GSK sells multivitamins. Since alli blocks fat, it will also block the body’s ingestion of fat-soluble vitamins, like A, D, E and K. If I were a marketing consultant at GSK (and surely they’ve already thought of this), I’d be putting this fact in all alli literature as a preemptive disclosure and use it to my advantage by selling multivitamins either stocked next to alli on the shelves or even boxed with alli as a “kit.” GSK already sells multivitamins in the US - Geritol already has A, D, E and K in the formula.

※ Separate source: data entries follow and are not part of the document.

Relaxed structures: In3Al3P5Sb

Biaxial strain was applied to In3Al3P5Sb in the (10-10) plane. Positive strain is tensile. Indices refer to the conventional cell of the ordered crystal (P3m1). The atoms and the rest of the lattice relaxed, so that the only stress is the imposed one.

In3Al3P5Sb (P3m1), relaxed in PBEsol (VASP):
{"group": "P3m1", "cell": {"a": 4.065, "c": 20.186}, "sites": [["Al", "1a", 0, 0, 0.3154], ["Al", "1c", "2/3", "1/3", 0.1644], ["Al", "1c", "2/3", "1/3", 0.6722], ["In", "1a", 0, 0, 0.8339], ["In", "1b", "1/3", "2/3", 0.0043], ["In", "1b", "1/3", "2/3", 0.5132], ["P", "1a", 0, 0, 0.9593], ["P", "1b", "1/3", "2/3", 0.1307], ["P", "1b", "1/3", "2/3", 0.6384], ["P", "1c", "2/3", "1/3", 0.2823], ["P", "1c", "2/3", "1/3", 0.7889], ["Sb", "1a", 0, 0, 0.447]]}

In3Al3P5Sb (P3m1), -3% biaxial strain in the (10-10) plane, relaxed in r2SCAN (VASP):
{"group": "Cm", "cell": {"a": 7.231, "b": 3.958, "c": 19.63, "beta": 90.99}, "sites": [["Al", "2a", 0.1647, 0.5, 0.3143], ["Al", "2a", 0.3325, 0, 0.164], ["Al", "2a", 0.3353, 0, 0.6713], ["In", "2a", 0.1637, 0.5, 0.833], ["In", "2a", 0.4934, 0.5, 0.5123], ["In", "2a", 0.4971, 0.5, 0.0038], ["P", "2a", 0.0023, 0, 0.1322], ["P", "2a", 0.0049, 0, 0.6394], ["P", "2a", 0.1689, 0.5, 0.9602], ["P", "2a", 0.3347, 0, 0.2832], ["P", "2a", 0.3357, 0, 0.7893], ["Sb", "2a", 0.1668, 0.5, 0.447]]}

In3Al3P5Sb (P3m1), -3% biaxial strain in the (10-10) plane, relaxed in PBEsol (VASP):
{"group": "Cm", "cell": {"a": 7.223, "b": 3.943, "c": 19.581, "beta": 91.05}, "sites": [["Al", "2a", 0.164, 0.5, 0.3133], ["Al", "2a", 0.3321, 0, 0.1635], ["Al", "2a", 0.3357, 0, 0.6712], ["In", "2a", 0.1638, 0.5, 0.8333], ["In", "2a", 0.4924, 0.5, 0.5126], ["In", "2a", 0.4971, 0.5, 0.0041], ["P", "2a", 0.0027, 0, 0.1324], ["P", "2a", 0.0059, 0, 0.6396], ["P", "2a", 0.1693, 0.5, 0.9605], ["P", "2a", 0.3349, 0, 0.2833], ["P", "2a", 0.336, 0, 0.7897], ["Sb", "2a", 0.1662, 0.5, 0.4466]]}

In3Al3P5Sb (P3m1), -1.5% biaxial strain in the (10-10) plane, relaxed in r2SCAN (VASP):
{"group": "Cm", "cell": {"a": 7.148, "b": 4.019, "c": 19.933, "beta": 90.5}, "sites": [["Al", "2a", 0.1659, 0.5, 0.3159], ["Al", "2a", 0.3329, 0, 0.1646], ["Al", "2a", 0.334, 0, 0.6716], ["In", "2a", 0.1651, 0.5, 0.8331], ["In", "2a", 0.4972, 0.5, 0.5124], ["In", "2a", 0.4984, 0.5, 0.0039], ["P", "2a", 0.001, 0, 0.1314], ["P", "2a", 0.002, 0, 0.6387], ["P", "2a", 0.1676, 0.5, 0.9595], ["P", "2a", 0.3341, 0, 0.2829], ["P", "2a", 0.3344, 0, 0.7888], ["Sb", "2a", 0.1673, 0.5, 0.4474]]}

In3Al3P5Sb (P3m1), -1.5% biaxial strain in the (10-10) plane, relaxed in PBEsol (VASP):
{"group": "Cm", "cell": {"a": 7.133, "b": 4.004, "c": 19.884, "beta": 90.55}, "sites": [["Al", "2a", 0.1661, 0.5, 0.3143], ["Al", "2a", 0.3329, 0, 0.164], ["Al", "2a", 0.3338, 0, 0.6718], ["In", "2a", 0.1651, 0.5, 0.8337], ["In", "2a", 0.4962, 0.5, 0.5129], ["In", "2a", 0.4984, 0.5, 0.0042], ["P", "2a", 0.0015, 0, 0.1315], ["P", "2a", 0.0022, 0, 0.639], ["P", "2a", 0.1678, 0.5, 0.9599], ["P", "2a", 0.3344, 0, 0.7893], ["P", "2a", 0.3349, 0, 0.2828], ["Sb", "2a", 0.1667, 0.5, 0.4468]]}

In3Al3P5Sb (P3m1), +1.5% biaxial strain in the (10-10) plane, relaxed in r2SCAN (VASP):
{"group": "Cm", "cell": {"a": 6.992, "b": 4.142, "c": 20.541, "beta": 90.49}, "sites": [["Al", "2a", 0.1664, 0.5, 0.1654], ["Al", "2a", 0.1668, 0.5, 0.6723], ["Al", "2a", 0.3329, 0, 0.3171], ["In", "2a", 0.332, 0, 0.8336], ["In", "2a", 0.4973, 0.5, 0.5126], ["In", "2a", 0.4986, 0.5, 0.0042], ["P", "2a", 0.001, 0, 0.1304], ["P", "2a", 0.0013, 0, 0.6376], ["P", "2a", 0.1677, 0.5, 0.2822], ["P", "2a", 0.1677, 0.5, 0.7881], ["P", "2a", 0.3343, 0, 0.9587], ["Sb", "2a", 0.334, 0, 0.4476]]}

In3Al3P5Sb (P3m1), +1.5% biaxial strain in the (10-10) plane, relaxed in PBEsol (VASP):
{"group": "Cm", "cell": {"a": 6.954, "b": 4.126, "c": 20.49, "beta": 90.54}, "sites": [["Al", "2a", 0.1663, 0.5, 0.1647], ["Al", "2a", 0.1667, 0.5, 0.6727], ["Al", "2a", 0.333, 0, 0.3158], ["In", "2a", 0.3318, 0, 0.8342], ["In", "2a", 0.4965, 0.5, 0.5136], ["In", "2a", 0.4985, 0.5, 0.0044], ["P", "2a", 0.0014, 0, 0.1302], ["P", "2a", 0.0016, 0, 0.638], ["P", "2a", 0.1677, 0.5, 0.7886], ["P", "2a", 0.1684, 0.5, 0.2819], ["P", "2a", 0.3344, 0, 0.9589], ["Sb", "2a", 0.3336, 0, 0.447]]}

In3Al3P5Sb (P3m1), +3% biaxial strain in the (10-10) plane, relaxed in r2SCAN (VASP):
{"group": "Cm", "cell": {"a": 6.922, "b": 4.203, "c": 20.845, "beta": 90.92}, "sites": [["Al", "2a", 0.1662, 0.5, 0.1656], ["Al", "2a", 0.167, 0.5, 0.6728], ["Al", "2a", 0.3325, 0, 0.3172], ["In", "2a", 0.3307, 0, 0.8339], ["In", "2a", 0.4951, 0.5, 0.5129], ["In", "2a", 0.497, 0.5, 0.0043], ["P", "2a", 0.0018, 0, 0.1301], ["P", "2a", 0.0026, 0, 0.6374], ["P", "2a", 0.1685, 0.5, 0.2818], ["P", "2a", 0.1687, 0.5, 0.7879], ["P", "2a", 0.335, 0, 0.9585], ["Sb", "2a", 0.3349, 0, 0.4476]]}

In3Al3P5Sb (P3m1), +3% biaxial strain in the (10-10) plane, relaxed in PBEsol (VASP):
{"group": "Cm", "cell": {"a": 6.87, "b": 4.187, "c": 20.793, "beta": 91.01}, "sites": [["Al", "2a", 0.1654, 0.5, 0.1648], ["Al", "2a", 0.1664, 0.5, 0.6733], ["Al", "2a", 0.332, 0, 0.3159], ["In", "2a", 0.3304, 0, 0.8345], ["In", "2a", 0.4941, 0.5, 0.514], ["In", "2a", 0.4972, 0.5, 0.0045], ["P", "2a", 0.0021, 0, 0.1297], ["P", "2a", 0.0031, 0, 0.6378], ["P", "2a", 0.169, 0.5, 0.7884], ["P", "2a", 0.1692, 0.5, 0.2814], ["P", "2a", 0.3357, 0, 0.9586], ["Sb", "2a", 0.3354, 0, 0.4471]]}

In3Al3P5Sb (P3m1), +3% biaxial strain in the (10-10) plane, other dimensions held, relaxed in r2SCAN (VASP):
{"group": "Cm", "cell": {"a": 7.068, "b": 4.203, "c": 20.844, "beta": 90.0}, "sites": [["Al", "2a", 0.1662, 0.5, 0.1656], ["Al", "2a", 0.1676, 0.5, 0.6726], ["Al", "2a", 0.3317, 0, 0.3177], ["In", "2a", 0.3313, 0, 0.8334], ["In", "2a", 0.4977, 0.5, 0.0038], ["In", "2a", 0.4978, 0.5, 0.5123], ["P", "2a", 0.0009, 0, 0.1301], ["P", "2a", 0.0023, 0, 0.6374], ["P", "2a", 0.1664, 0.5, 0.2821], ["P", "2a", 0.1679, 0.5, 0.7881], ["P", "2a", 0.3343, 0, 0.9586], ["Sb", "2a", 0.3359, 0, 0.4483]]}

In3Al3P5Sb (P3m1), +3% biaxial strain in the (10-10) plane, other dimensions held, relaxed in PBEsol (VASP):
{"group": "Cm", "cell": {"a": 7.042, "b": 4.187, "c": 20.792, "beta": 90.0}, "sites": [["Al", "2a", 0.1658, 0.5, 0.1649], ["Al", "2a", 0.1672, 0.5, 0.6729], ["Al", "2a", 0.3309, 0, 0.3167], ["In", "2a", 0.3314, 0, 0.8338], ["In", "2a", 0.4979, 0.5, 0.0038], ["In", "2a", 0.4979, 0.5, 0.5131], ["P", "2a", 0.001, 0, 0.1297], ["P", "2a", 0.0024, 0, 0.6377], ["P", "2a", 0.1665, 0.5, 0.2819], ["P", "2a", 0.1682, 0.5, 0.7886], ["P", "2a", 0.3346, 0, 0.9587], ["Sb", "2a", 0.3363, 0, 0.4481]]}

So, let’s do a little more math. We’ll take that unscientific MSNBC poll I mentioned before – 59% of 137,301 respondents are in favor of taking alli. Walgreens sells Geritol Complete for $5.00 per 40 pills. If just the 81,008 respondents polling favorably take alli along with Geritol Complete, that’s an additional $405,040.00 per month for GSK – and that’s just based on 137,301 respondents. I’m betting it won’t be long after alli’s release that GSK releases a specially-formulated multivitamin containing just the fat-soluble vitamins (and omega-3 for buzzword recognition), and I guarantee their profit margin will be higher on that pill. Using organic growth methods, GSK will double their consumer base using a complementary pill they already manufacture – no R&D cost, very little marketing cost, very high profit margin.
All in the name of Americans refusing to eat one less hotdog a day.